For me, it’s my sense of hearing that transports me most quickly and vividly to the memories stored in my brain. It can be random, seemingly inconsequential sounds that do this for me. For instance, the sound that the hydraulics on a certain door at work makes when I’m pushing it outward always reminds me of this random moment in a Foster the People song. Or there’s the way the sound of a copy machine spitting out images often reminds me of how I used to hum along to the pitches that the machine at my old job would make. I would pass the time as I waited for my copies by singing the same notes as the machine and then take it a step further by harmonizing or creating dissonances with them. (Don’t worry. I already know of and embrace my innate weirdness.) Or when I listen to the little known song The Background by Third Eye Blind, it transports me to being in seventh grade and playing Tetris on our old desktop, while listening to a borrowed CD and pining after the first boy I ever thought I loved.

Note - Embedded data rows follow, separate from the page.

Simulation summary

[r2SCAN shifted to the HSE06 gap] Sr4Nb3O10(PO4) in P1: n(589 nm) at 21° from the a axis = 1.99, n(589 nm) at 42° from c = 2.00, n(589 nm) at 40° from the b axis = 2.07
[DFT (r2SCAN)] Cs2Sb4O11 in C2/m: hole effective mass at 4 degrees from the direction perpendicular to the ab plane = 12 mₑ, m*_h,b = 16 mₑ, m* of holes at 4° from the a-axis = 45 mₑ
[r2SCAN+rVV10 shifted to the HSE06 gap] OsCl4 in Cmmm: long-wavelength refractive index = 2.29, high-frequency dielectric constant = 5.24, RI at 589 nm = 2.57, Δn(λ → ∞) = 0.427, birefringence at a wavelength of 589 nm = 0.686, photon energy at which the direct absorption coefficient reaches 1 μm⁻¹ = 2.17 eV
[DFT (r2SCAN)] LaMgCu in C2/m: elastic tensor component C11 = 60.7 GPa, elastic tensor component C12 = 42.5 GPa, elastic tensor component C13 = 22.7 GPa, elastic tensor component C22 = 69.5 GPa, elastic tensor component C23 = 37.7 GPa, elastic tensor component C33 = 83.0 GPa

Simulation summary

When the (001) surface of ZrCo4Ge6 (I-42m) (8.5 Å film) is calculated with DFT-HSE06 (remark: doubtful: it includes the strain energy of another functional's geometry), the surface energy is 1.45 J/m2. We ran DFT-r2SCAN on the (0001) face of hexagonal MgAg3 (P63/mmc) (4.7 Å film) and found that its surface energy is 0.86 J/m2. When the (010) face of orthorhombic TiMoAl2 (Imm2) (12.6 Å film) is calculated with vdW-DF3-opt2 (remark: doubtful: it includes the strain energy of another functional's geometry), the surface energy is 2.04 J/m2. When the (110) face of orthorhombic Rb2TeSe2 (Cmc21) (6.3 Å film) is calculated with MACE-MPA-0+D3(BJ) (machine-learned potential), the surface energy is 0.32 J/m2. We ran DFT-HSE06 on the (010) surface of Ga2Ge2O7 (C2/m) (8.5 Å film) and found that its surface energy is 0.82 J/m2. When the (110) face of rock-salt PbTe (Fm-3m) (11.4 Å film) is calculated with r2SCAN+rVV10 (remark: doubtful: it includes the strain energy of another functional's geometry), the surface energy is 0.53 J/m2. We ran DFT-r2SCAN on the (100) face of tetragonal LaFeIrSi2 (I-4m2) (10.2 Å film) (remark: doubtful) and found that its surface energy is 1.63 J/m2. We ran SevenNet-l3i5 (machine-learned potential) on the (001) surface of NbPt8 (I4/mmm) (3.9 Å film) and found that its surface energy is 1.77 J/m2. We ran DFT-HSE06 on the (100) face of orthorhombic Sr2Cu2Zn (Immm) (8.5 Å film) (remark: doubtful: it includes the strain energy of another functional's geometry) and found that its surface energy is 0.68 J/m2. When the (100) face of tetragonal Nb4N5 (I4/m) (13.7 Å film) is calculated with DFT-r2SCAN, the surface energy is 1.99 J/m2. When the (0001) face of hexagonal Mn (P63/mmc) (15.9 Å film) is calculated with DFT (LDA), the surface energy is 3.18 J/m2. When the (100) face of tetragonal HfZrAg (P4/nmm) (7.7 Å film) is calculated with r2SCAN+rVV10+SOC (remark: doubtful: it includes the strain energy of another functional's geometry), the surface energy is 1.99 J/m2.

Computed values

Compound; System; Method; Remark; Result
gaseous TiF3(NCMe); name: (acetonitrile)trifluorotitanium; ωB97M-V//ωB97X-D3(BJ); "not checked against measurements; a ground state's spin is unsure; spin-contaminated"; adiabatic electron affinity 0.84 eV
gaseous SiHCl2Br; name: bromodichlorosilane; r²SCAN-D4//ωB97X-D3(BJ); not checked against measurements; "adiabatic electron affinity 0.85 eV; anion vertical detachment energy 2.74 eV"
gaseous Ni(CO)2(SMe2); name: dicarbonyl(dimethyl sulfide)nickel; ωB97M-V//ωB97X-D3(BJ); "not checked against measurements; the double hybrid and the other functionals disagree; more diffuse functions might bind the anion more"; "adiabatic electron affinity 0.06 eV; anion vertical detachment energy 0.19 eV"
gaseous FeCl2(CO)3; name: tricarbonyldichloroiron; B2GP-PLYP-D3(BJ)//ωB97X-D3(BJ); "not checked against measurements; a ground state's spin is unsure; spin-contaminated"; adiabatic electron affinity 2.76 eV
gaseous Mg(tBu); name: (tert-butyl)magnesium; ωB97M-V//ωB97X-D3(BJ); not checked against measurements; adiabatic electron affinity 0.99 eV
gaseous InH3(NMe3); name: trihydrido(trimethylamine)indium; r²SCAN-D4//ωB97X-D3(BJ); "not checked against measurements; the ion is at best metastable; a dipole-bound anion wouldn't show in this basis"; adiabatic electron affinity (the anion is in loosely held pieces) -0.11 eV
gaseous Se(SiH3)2; name: bis(silyl)selenium; CCSD(T)//ωB97X-D3(BJ); "not checked against measurements; the ion is at best metastable"; "adiabatic electron affinity -0.02 eV; anion vertical detachment energy 1.77 eV"
gaseous Ge(NMe2); name: (dimethylamido)germanium; CCSD(T)//ωB97X-D3(BJ); "not checked against measurements; a ground state's spin is unsure"; "adiabatic electron affinity 0.32 eV; anion vertical detachment energy 0.60 eV"
gaseous GeCl2(OCH2CF3); name: dichloro(2,2,2-trifluoroethoxo)germanium; ωB97M-V//ωB97X-D3(BJ); not checked against measurements; adiabatic electron affinity 3.96 eV
gaseous COS; name: carbonyl sulfide; ωB97M-V//ωB97X-D3(BJ); "not checked against measurements; the ion is at best metastable"; "adiabatic electron affinity -0.03 eV; anion vertical detachment energy 1.45 eV"
gaseous GeMe2(NHtBu); name: (tert-butylamido)dimethylgermanium; ωB97M-V//ωB97X-D3(BJ); not checked against measurements; adiabatic electron affinity 1.35 eV
gaseous HfCp2(OH); name: bis(cyclopentadienyl)(hydroxo)hafnium; B2GP-PLYP-D3(BJ)//ωB97X-D3(BJ); "not checked against measurements; more diffuse functions might bind the anion more; the ion is at best metastable"; "adiabatic electron affinity 0.08 eV; anion vertical detachment energy 0.19 eV"
gaseous BH(SiH3); name: hydrido(silyl)boron; ωB97M-V//ωB97X-D3(BJ); not checked against measurements; adiabatic electron affinity 1.02 eV
gaseous TeO; name: tellurium monoxide; CCSD(T)//ωB97X-D3(BJ); -; adiabatic electron affinity 1.69 eV
gaseous CH3CHSSCH2CH3; -; ωB97M-V//ωB97X-D3(BJ); not checked against measurements; adiabatic electron affinity 1.48 eV
gaseous YH(OMe); name: hydrido(methoxo)yttrium; ωB97M-V//ωB97X-D3(BJ); not checked against measurements; adiabatic electron affinity 0.78 eV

amorphous In-Ga-Zn oxide (In:Ga:Zn = 1:3:2), O atom (bonded to 1 In, 2 Ga and 1 Zn; 3.75 Å from the defect) at an O vacancy holding one H (charge -1; as H on metal; the missing O was bonded to 2 In, 1 Ga and 1 Zn; nearest metals In at 2.0 Å, In at 2.2 Å, Ga at 2.2 Å, Zn at 2.3 Å and Ga at 3.5 Å) / HSE06 on r2SCAN geometries (remark: such values missed their lab check; a learned potential made the glass; metals trap two of the electrons, and in HSE06 such forms are almost never as stable as charge +1) / ¹⁷O NMR quadrupolar coupling parameter C_Q -2.56 MHz
non-crystalline InGaZnO4, O atom (bonded to 4 Zn; 3.21 Å from the defect) at an O vacancy (charge 0; the missing O was bonded to 1 In, 1 Ga and 1 Zn; nearest metals Ga at 1.7 Å, Zn at 1.8 Å, In at 2.4 Å, Zn at 3.2 Å and In at 3.4 Å) / LAK on r2SCAN geometries (remark: such values missed their lab check; a learned potential made the glass) / ¹⁷O NMR quadrupolar coupling parameter C_Q 1.60 MHz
Calculated properties

Q: What does OFR2 give for ZnTlAs3O6 (space group R3, rhombohedral)?
A: The mean atomic volume is 17.2 Å3/atom.

Measurements on Zn2GeO4 (R-3) find a volume of 13.41 Å³/atom (diffraction).
Task: estimate the r²SCAN result for zinc germanate (space group Cmmm, orthorhombic).
Answer: mean atomic volume 10.4 Å3/atom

| compound | symmetry | method | energy liberated on incorporation of O2 [eV per molecule] | relative mass taken up as O2 in the first step [%] |
|---|---|---|---|---|
| DySb2Zn | P4/nmm | DFT-r2SCAN | 9.65 | 3.4 |
| marcasite-type RuTe2 | Pnnm | r²SCAN+rVV10 | 3.06 | 26.9 |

DFT-r2SCAN run on Mn4Fe3Al in Fmmm, #69, (100) face finished: surface energy = 1.89 J/m2
DFT-r2SCAN run on BeZnSn2As4 in I-4, #82, (121) face finished: surface energy = 0.78 J/m2
DFT-r2SCAN run on Cs2CdSnTe4 in I-42m, #121 finished: formation energy = -0.82 eV/atom
r2SCAN, with independent particles run on Ti2Nb5Mo4 in C2/m finished: film's extinction coefficient k at 193 nm = 2.92, film's refractive index n at 193 nm = 0.90, thickness for an optical density of 3 at 193 nm = 38 nm
DFT-r2SCAN run on Zr5O2N5 in C2/m, #12, (001) face finished: surface energy = 1.46 J/m2
DFT-r2SCAN run on MnPd5S in P4/mmm, #123 finished: bulk modulus = 156 GPa
r2SCAN+rVV10 run on 2H-WSe2 in P63/mmc finished: density = 9.15 g/cm³, energy above competing phases = -614 meV/atom, cohesive energy = 5.21 eV/atom [lab value: density = 9.2 g/cm³ (hexagonal, 298 K), cohesive energy = 5.13 eV per atom (heats of formation)]
DFT-r2SCAN run on AlNb3O9 in Pmc21, #26 finished: volume = 11.8 Å³/atom
DFT-PBEsol run on Ho2Re2C3 in C2/m, #12, (31-1) face finished: work function = 3.64 eV
strained cells' levels (r2SCAN, without spin-orbit coupling) run on β-GaSe in P63/mmc finished: holes' deformation potential = 3.4 eV
Meep, on r2SCAN run on LaGa2Al2 in I4/mmm, #139 finished: wire-grid extinction ratio at 193 nm = 9.5 dB, wire-grid transmittance at 193 nm = 29 %
r2SCAN+rVV10 run on Sc2NiSi in Amm2, #38 finished: shear modulus = 52 GPa, Young's modulus = 134 GPa
Boltzmann equation in the hybrid HSE06, with Bi's mass set to 127.6 run on Ga2BiP in I-42d, #122, temperature: 300, grain: 20, mass of: Bi, mass: 127.6 finished: mean width of the phonons, as a share of their frequency, at 300 K by the Boltzmann equation in HSE06, with one element's mass changed = 0.50 %, share of the lattice thermal conductivity that is tunnelling between modes at 300 K by the Boltzmann equation in HSE06, with one element's mass changed = 0.67 %, share of the heat-carrying phonons' scattering that is by four-phonon collisions at 300 K by the Boltzmann equation in HSE06, with one element's mass changed = 15.5 %, free path beyond which half of the heat is carried at 300 K by the Boltzmann equation in HSE06, with one element's mass changed = 209.6 nm
Boltzmann equation in r2SCAN run on SrGa2Te4 in Cccm, #66 finished: share of the lattice thermal conductivity that is tunnelling between modes at 300 K by the Boltzmann equation in r2SCAN = 5.26 %, ratio of the best direction's lattice thermal conductivity to the worst's at 300 K by the Boltzmann equation in r2SCAN = 2.08, lattice thermal conductivity in its worst direction at 300 K by the Boltzmann equation in r2SCAN = 1.13 W/(m K), mean width of the phonons, as a share of their frequency, at 300 K by the Boltzmann equation in r2SCAN = 1.58 %, mean lattice thermal conductivity at 300 K by the Boltzmann equation in r2SCAN = 1.54 W/(m K), mean lattice thermal conductivity in r2SCAN at 300 K in grains of 20 nm = 0.775 W/(m K)
PBEsol, for the best-conducting or the mean polarisation run on CrB-type LaGa in Cmcm, #63, wavelength: 633, thickness: 10 (remark: above a zero of ε1 at 0.25 eV that is too damped to count) finished: energy of the lowest plasmon for the best-conducting or the mean polarisation = 12.08 eV
r2SCAN with independent particles and HSE06's gap, at long wavelengths run on CuHgInTe3 in C2221, #20 finished: long-wave birefringence by independent particles = 0.055, long-wave refractive index by independent particles = 3.25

TiCo2Ge [P4/mmm] by SOGGA → mean density of states in a window of roughly ±0.4 eV centred on E_F 0.936 states/eV per atom
TiLi4S4 [I-42m] by WC → CBM effective mass 0.99 mₑ
Pd6In2B [Fm-3m] by DFT-r2SCAN (remark: without LO-TO splitting) → top zone-centre optical mode 548 1/cm
In2Al3PAs4 [Imm2], +3% biaxial strain in the (001) plane by DFT-PBEsol → calculated bandgap energy 0.91 eV
H4Hg2N2BrCl [Pmm2], +2.4% biaxial strain in the (001) plane, other dimensions held by PET-OMAD-S (machine-learned potential) → elastic strain energy 4.035 meV atom⁻¹, direction-averaged in-plane stress σ_ip (positive for tension) 1.645 GPa
Nb2Rh2TlSb [I-42d] by DFT-HSE06 → compression modulus 174 GPa
Ni3ScZr2 [Immm] by MACE-MPA-0 (machine-learned potential) → formation energy -0.41 eV/atom
BaEuIrZn6 [P3m1] by PET-OMat-S (machine-learned potential) (remark: doubtful: it relaxed to a cell whose proportions differ from the given one's by over 8%) → min. optical phonon freq. at Γ (imag. as negative) 43.72 1/cm
SnNS3 [R-3] by DFT (LDA) → calculated bandgap energy 0.00 eV
tetragonal double perovskite AuAgCs2Cl6, +1.6% uniaxial strain along [001] by PET-OMat-S (machine-learned potential) → volume per atom 32.6 Å3/atom; vs experimental value: unstrained AuAgCs2Cl6 (I4/mmm): volume 29.98 Å³/atom (diffraction)
Hg2Pb4S5Se [P3m1] by DFT-r2SCAN → volume per atom 32.5 Å3/atom
ordered WS0.5Se1.5 [P3m1] by r2SCAN+D3(BJ) → elastic stiffness constant C33 54.72 GPa, elastic stiffness constant C44 17.58 GPa, VRH Poisson's ratio 0.207
HfZrC2 [P-6m2] by MACE-MPA-0 (machine-learned potential) → formation energy -0.87 eV/atom
Mn3V4 [R-3m] by MACE-MPA-0 (machine-learned potential) → G_H 87.69 GPa, Young's modulus (Voigt–Reuss–Hill average) 230.4 GPa, elastic stiffness constant C11 303.0 GPa, elastic stiffness constant C12 144.7 GPa, elastic stiffness constant C13 161.0 GPa, elastic stiffness constant C33 316.6 GPa
C18H10Cl2O2S2 [P-1], at 1.5 GPa by r2SCAN+D3(BJ) (remark: doubtful) → CBM effective mass 4.86 mₑ
VFeIrNi [Pmmm], -1% biaxial strain in the (001) plane by DFT-PBEsol (remark: doubtful) → volume per atom 11.8 Å3/atom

First-principles data

Crystal, Symmetry, Method, V/N [Å³/atom]
MgAu4Zn3, R3, r2SCAN, 16.3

DFT results

PET-MAD-S 1.6+D3(BJ) (machine-learned potential) run on Sb2S3 (antimony sulfide) (R-3m) finished: cell volume per atom = 24.0 Å3/atom; vs experiment: Sb2S3 (Pnma): volume 24.33 Å³/atom (225 K, diffraction)
DFT (PBE) run on TaMoN2 (P3m1), Va_Ta[0] center (site 1 of 2), 32-atom host supercell, chemical potentials taken from the elemental phases finished: formation enthalpy = 3.15 eV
First-principles data

Y2Au in Pnma, (001) surface, 13.3 Å film / hybrid DFT (HSE06) / computed band-gap energy: 0.00 eV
Computed values

HISS run on CdRhF6 (R-3, no. 148) finished: calculated Eg = 3.54 eV
HISS run on CaLa2SiN (P4/mmm, no. 123) finished: calculated Eg = 0.00 eV
r2SCAN run on hcp Au (P63/mmc), +0.5% uniaxial strain along [11-20] finished: calculated Eg = 0.00 eV [measured: unstrained Au (Fm-3m): band gap 0 eV (a metal, no gap)]
B1WC run on AlB3N4 (P-4m2), +2.4% biaxial strain in the (001) plane finished: calculated Eg = 4.44 eV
{"compound": "MgCdO2", "space_group": "I-42d", "method": "HSE", "calculated least direct gap [eV]": 2.65}
{"compound": "In3AlN4", "space_group": "Cm", "system": "Fe in an interstitial position", "method": "r²SCAN", "volume that one added Fe atom takes up [Å³]": 20.2, "change of the cell's net moment with one Fe atom added [μB]": 3.04}
{"compound": "rock-salt MgS", "method": "QSGW with the vertex", "band gap by QSGW with the vertex [eV]": 4.96, "least direct gap by QSGW with the vertex [eV]": 5.78}
{"compound": "chalcopyrite CdGeP2", "space_group": "I-42d", "system": "no spin", "method": "r2SCANh", "calculated least direct gap [eV]": 1.79, "density [g/cm³]": 4.60, "observed": "CdGeP2 (I-42d): band gap = 1.72 eV; CdGeP2 (chalcopyrite, I-42d): density = 4.48 g/cm³"}
{"compound": "CuHg2Te3(1 0 0)", "space_group": "Imm2", "method": "r2SCAN+rVV10", "work function [eV]": 5.31}
{"compound": "CaTi4N6", "space_group": "C2/m", "method": "r²SCAN", "density [g/cm³]": 4.33, "energy above competing phases [meV/atom]": 159, "cohesive energy [eV/atom]": 6.03}
{"compound": "Ba2Ti3Nb4O18", "space_group": "P21/c", "method": "HSE", "formation energy [eV per atom]": -3.04}
{"compound": "RaTaSe3", "space_group": "P63/mmc", "method": "r2SCAN+rVV10", "calculated band gap [eV]": 0.00}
Computed values

crystal, space group, case, theory, substitution energy E_sub [eV]
A15 trimolybdenum silicide, Pm-3n, "Ga_Mo center, substitution level 1/24", DFT-HSE06, 1.74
Calculated properties

| formula | symmetry | case | method | remark | formation energy E_f [eV] |
|---|---|---|---|---|---|
| Sr2Rh5Zn5 | Pmmm | neutral Rh-on-Zn antisite (next to 4 Rh and 4 Zn), 24-atom cell, from the pure elements | HSE06 hybrid DFT | doubtful: it includes the strain energy of another functional's geometry | 0.49 |
| hexagonal InZr₂ | P6₃/mmc | neutral H at an interstitial site, 36-atom supercell, Zr-rich conditions | r2SCAN+D3(BJ) | doubtful: it includes the strain energy of another functional's geometry | -0.47 |
| orthorhombic Cu₃La₂Pd | Fmmm | neutral Pd-site vacancy, supercell size: 36 atoms, reference: pure elements | DFT (PBEsol) | - | 1.86 |
| Pb7SSe4Te2 | C2/m | neutral Te vacancy, 42-atom cell, from the pure elements | SCAN+rVV10 | doubtful: it includes the strain energy of another functional's geometry | 2.06 |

Simulation summary

Calculations on SrCs$_2$Cl$_4$ (space group I4/mmm, No. 139) with r2SCAN yield a compression modulus of 18 GPa. Calculations on Sc$_2$YO$_4$ (space group Pm, No. 6) with r2SCAN yield a compression modulus of 166 GPa.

{"formula": "CdPd5Se", "sg": "P4/mmm", "case": "r²SCAN geometry", "xc": "HSE06 + Boltzmann transport with a constant relaxation time", "remark": "the same calculation in r2SCAN missed its lab check on Hall coefficients for a constant mean free path; a component's sign depends on the scattering that is assumed", "low-field ordinary Hall constant at 295 K for a field applied along the a direction (positive if hole-like) [×10⁻¹⁰ m³/C]": 5.83, "ordinary weak-field Hall coefficient at 295 K with the field along the c axis (negative for electron-like carriers) [×10⁻¹⁰ m³/C]": -0.188, "295 K ordinary Hall coeff. (low field, avg. over directions, − for electrons, + for holes) [×10⁻¹⁰ m³/C]": 3.83}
{"compound": "BeCdSSe", "space_group": "R3m, rhombohedral", "system": "(11-20) slab, 7.7 Å thick film", "method": "PBE+D3(BJ)", "ionisation energy [eV]": 6.1}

Within r²SCAN+rVV10, CsScSnSe3 (Cmcm) (anion: Se) is found to have a hydrolysis reaction energy ΔE for H2Se generation of -0.54 eV per H₂O.
orthorhombic Au2ICl (Amm2) was studied in HSE, where its computed band gap Eg equals 2.51 eV.
Within r²SCAN+U, KCoIO6 (Ama2) (remark: the magnetic order is undecided) is found to have a magnetic moment of 0.11 Bohr magnetons per atom.
orthorhombic SbBr3 (antimony tribromide) (Pnma) was studied in r²SCAN+D4, where its magnetic moment equals 0.00 Bohr magnetons per atom.
CuCr2O7 (Cmcm) was studied in r²SCAN+U, where its theoretical specific capacity for lithium insertion equals 94 mAh/g and its average Li intercalation voltage equals 3.71 V.
Within r²SCAN+U, SrMnIrO6 (P312) is found to have a volumetric mass density of 5.97 g cm⁻³ and an E_hull (compound itself excluded from the hull) of -39 meV/atom.
Within HSE, Cs4IBr3 (Im-3m) is found to have a computed band gap Eg of 5.33 eV.
Within GGA-PBE, tetragonal TlLa2Ge2 (P4/mbm) is found to have a V/N of 27.4 Å3/atom.
orthorhombic Y2BaS4 (Cmcm) was studied in HSE, where its computed smallest direct band-gap energy Eg,dir equals 2.45 eV.
tetragonal CoSr3O5 (I4/mcm) was studied in r²SCAN, where its volumetric mass density equals 5.06 g cm⁻³, its E_hull (compound itself excluded from the hull) equals 12 meV/atom and its cohesive energy Ec equals 5.14 eV/atom.
ZnMnFe4O8 (F-43m) was studied in PBEsol+DMFT at 600 K, paramagnetic, where its largest single-axis instantaneous local moment from dynamical mean-field theory equals 4.79 μB, its largest long-lived local moment of the paramagnet along a single axis from dynamical mean-field theory equals 4.8 μB and its paramagnetic DFT+DMFT gap equals 4.4 eV.
tetragonal Ni2MnVSb2 (I-42d) was studied in r²SCAN, where its E_form equals -0.32 eV/atom.
Within r²SCAN+rVV10, monoclinic Ba2Fe2O5 (dibarium ferrite) (C2) is found to have a V/N of 15.8 Å3/atom.
Within r²SCAN, tetragonal AlSc2Si2 (P4/mbm) is found to have an E_form of -0.74 eV/atom.
orthorhombic Tm2CaBaO5 (Cmcm) was studied in GGA-PBE, where its E_form equals -3.22 eV/atom.
Within r²SCAN, LiCoMnO4 (Imma) is found to have a volumetric mass density of 4.76 g cm⁻³, an E_hull (compound itself excluded from the hull) of -46 meV/atom and a cohesive energy Ec of 4.91 eV/atom.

Simulation summary

compound & space group & case & method & remark & conduction-band effective mass [m_0] \\
\hline
O3-type NaCoO$_2$ & - & - & LDA (VWN) & - & 1.11 \\
ScPdSb & F-43m & on the lattice of ScNiSb & DFT (LDA) & - & 0.77 \\
ZnCdSSe & Pm & uniaxial ε_[010] = +2%, ε$_⊥$ = 0 & DFT-PBE & - & 0.10 \\
Ba$_3$Ti$_2$O$_7$ & Fmm2 & - & DFT (r2SCAN) & - & 1.02 \\
Hg$_2$SO$_4$ & P2/c & (001)-plane biaxial strain: -3%, cell clamped out of plane & vdW-DF2 & - & 0.33 \\
In$_3$GaSe$_4$ & Cm & - & PBE+D3(BJ) & - & 0.07 \\
LaYSc$_2$O$_6$ & P$\bar{3}$m1 & +3% (10$\bar{1}$0) biaxial strain & DFT (LDA) & - & 0.95 \\
PbTiO$_3$ & P4mm & - & PBE+SOC & doubtful & 0.72 \\
InAlS3 & R3c & - & GLLB-SC & - & 0.22 \\
Rb$_2$Te & P6$_3$/mmc & under 4.5 GPa pressure & DFT (LDA) & - & 0.24 \\
Sc$_3$InAlN$_5$ & Cm & with the lattice vectors of Sc$_3$GaAlN$_5$ & DFT-PBEsol & - & 0.46 \\
Cd$_3$Zn$_3$S$_4$Se$_2$ & P3m1 & (0001)-plane biaxial strain: -3%, cell clamped out of plane & DFT-PBE & - & 0.12 \\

Calculated properties

BaGeP2 (I-42d, tetragonal) was studied in DFT (PBEsol), where its minimum optical phonon frequency ω_min at the Γ point (imaginary modes negative) equals 69.43 cm⁻¹.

DFT results

DFT-PBEsol run on MoSeTe, two-dimensional structure finished: lattice constant a = 3.380 Å, mean distance to the nearest neighbour = 2.586 Å, height between the outermost atoms = 3.474 Å
DFT-PBE run on CaSnF6 (R-3) (remark: doubtful) finished: lattice constant a = 5.896 Å
rVV10 run on GeSb2Se2Te2, two-dimensional structure finished: lattice constant a = 4.176 Å, mean distance to the nearest neighbour = 2.908 Å, height between the outermost atoms = 11.02 Å, shortest distance from Se to its first shell of neighbours = 2.702 Å, longest distance from Se to its first shell of neighbours = 2.863 Å
DFT-PBE run on FeGeSi (Ima2) finished: lattice constant a = 4.852 Å, lattice constant b = 5.747 Å, lattice constant c = 5.738 Å, density = 6.499 g/cm³, mean distance to the nearest neighbour = 2.455 Å, shortest distance from Ge to its first shell of neighbours = 2.490 Å
DFT-PBE run on KCu2VSe4 (Ama2), -1% biaxial strain in the (100) plane finished: lattice constant a = 7.801 Å, lattice constant b = 18.72 Å, lattice constant c = 5.566 Å, density = 4.356 g/cm³, mean distance to the nearest neighbour = 2.484 Å, shortest distance from Se to its first shell of neighbours = 2.301 Å; vs experimental value: KCu2VSe4 (Ama2): a = 7.58, b = 18.484, c = 5.565 Å (293 K, diffraction, on the paper's own axes)
DFT-PBEsol run on zircon-type ScPO4, -0.5% isotropic strain within the (001) plane finished: lattice constant a = 6.552 Å, lattice constant c = 5.805 Å, density = 3.729 g/cm³, mean distance to the nearest neighbour = 1.643 Å, shortest distance from P to its first shell of neighbours = 1.544 Å, longest distance from P to its first shell of neighbours = 1.544 Å; vs experimental value: unstrained ScPO4 (pretulite, I41/amd): density = 3.71 g/cm³ (calculated from X-ray cell); unstrained ScPO4 (zircon, I41/amd): a = 6.574, c = 5.791 Å
DFT-PBE run on HfWMo2N4 (P2/m), +1.5% isotropic strain within the (100) plane finished: lattice constant a = 4.942 Å, lattice constant b = 2.969 Å, lattice constant c = 5.863 Å, density = 11.78 g/cm³, mean distance to the nearest neighbour = 2.208 Å, shortest distance from N to its first shell of neighbours = 2.182 Å
DFT-PBEsol run on CoNi4Si10 (Immm), -2.4% isotropic strain within the (001) plane finished: lattice constant a = 3.709 Å, lattice constant b = 5.212 Å, lattice constant c = 19.39 Å, density = 5.092 g/cm³, mean distance to the nearest neighbour = 2.281 Å, shortest distance from Si to its first shell of neighbours = 2.275 Å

Y3Sb2Se (space group P-3m1) | GGA-PBEsol | DOS within ~0.2 eV of E$_{F}$: 0.292 states/eV per atom | Hill shear modulus: 41.77 GPa | E$_{VRH}$: 104.7 GPa | C11: 121.7 GPa | C12: 35.96 GPa | C13: 53.70 GPa
H6 La1 Os1 (space group R$\bar{3}$m), using the ThOsH$_{6}$ cell parameters | r2SCAN+SOC | DOS within ~0.2 eV of E$_{F}$: 0.186 states/eV per atom | maximum atom-resolved spin moment: 0.712 Bohr magnetons | maximum magnitude of the site-projected orbital moment: 0.022 Bohr magnetons
PdCu2Sn2 (space group P-6m2) | AM05 | DOS within ~0.2 eV of E$_{F}$: 0.273 states/eV per atom
Mg2 Pd3 Sb1 (space group P$\bar{3}$m1), -1.2% biaxial strain parallel to (0001) | vdW-DF | DOS within ~0.2 eV of E$_{F}$: 0.346 states/eV per atom | strain-induced change in total energy: 2.853 meV atom⁻¹ | ⟨σ$_{∥}$⟩ (tension positive): -1.960 GPa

Sounds. Sounds transport me.

Edward and I got married on July 31, 2009. For our honeymoon, we were given the use of his family’s timeshare in Maui, Hawaii. Once there, we rented a convertible. We spent a large portion of our honeymoon driving from place to place in that convertible: top down, sun shining, my hand in his. And while we drove, we listened to Owl City. Over and over and over again we listened to that music.
It’s hard for me to remember that I wasn’t always miserable with Edward. There were times, even midst red flags and brief hurtful moments, when I was happy. Truly happy. And I thought I would always be happy. Driving in that car in Hawaii on our honeymoon while listening to Owl City was one of those times for me.

After leaving Edward in 2010, I went through a conscious process of attempting to disassociate things from him. Edward and I used to watch the Office together. So I binge-watched episode after episode of that show with one of my friends shortly after leaving him until I was certain that watching it in the future would bring back memories of watching it with her instead of watching it with him. Our favorite shared movie was Eternal Sunshine of the Spotless Mind. So I introduced my new roommate to it shortly after we moved in together. I discovered that even seeing the name “Edward” on something as nonthreatening as a business sign (e.g. Edward’s Video), made my heart jump into my throat. So I began using his name all the time, in writing and in speech, not allowing myself to substitute it with “my husband” or “my ex.” My mom jokingly told me once when I used his name, “You know, we don’t say that name around here.” I firmly replied that I hoped they would begin to say it because I would not allow a name to hold any power over me and neither should they.

I was determined that I not allow him to take any more from me than he already had: small stuff included. So I waged my own guerrilla warfare, fighting to remove the pain these things brought me and make them mine again.

Owl City was the only thing I couldn’t get back.

When I started my new office job in 2011, I would listen to Owl City on my work computer for hours on end. My roommate and I would also play it while driving around town together. I would play it while I showered or did housework. I listened. And I listened. And I listened. And always it made me so melancholy. No matter how much or in what setting I listened to it, I would be transported to driving in that convertible with the top down, holding my husband’s hand, and believing without a doubt that I would always be cherished, always be cared for, and always be loved.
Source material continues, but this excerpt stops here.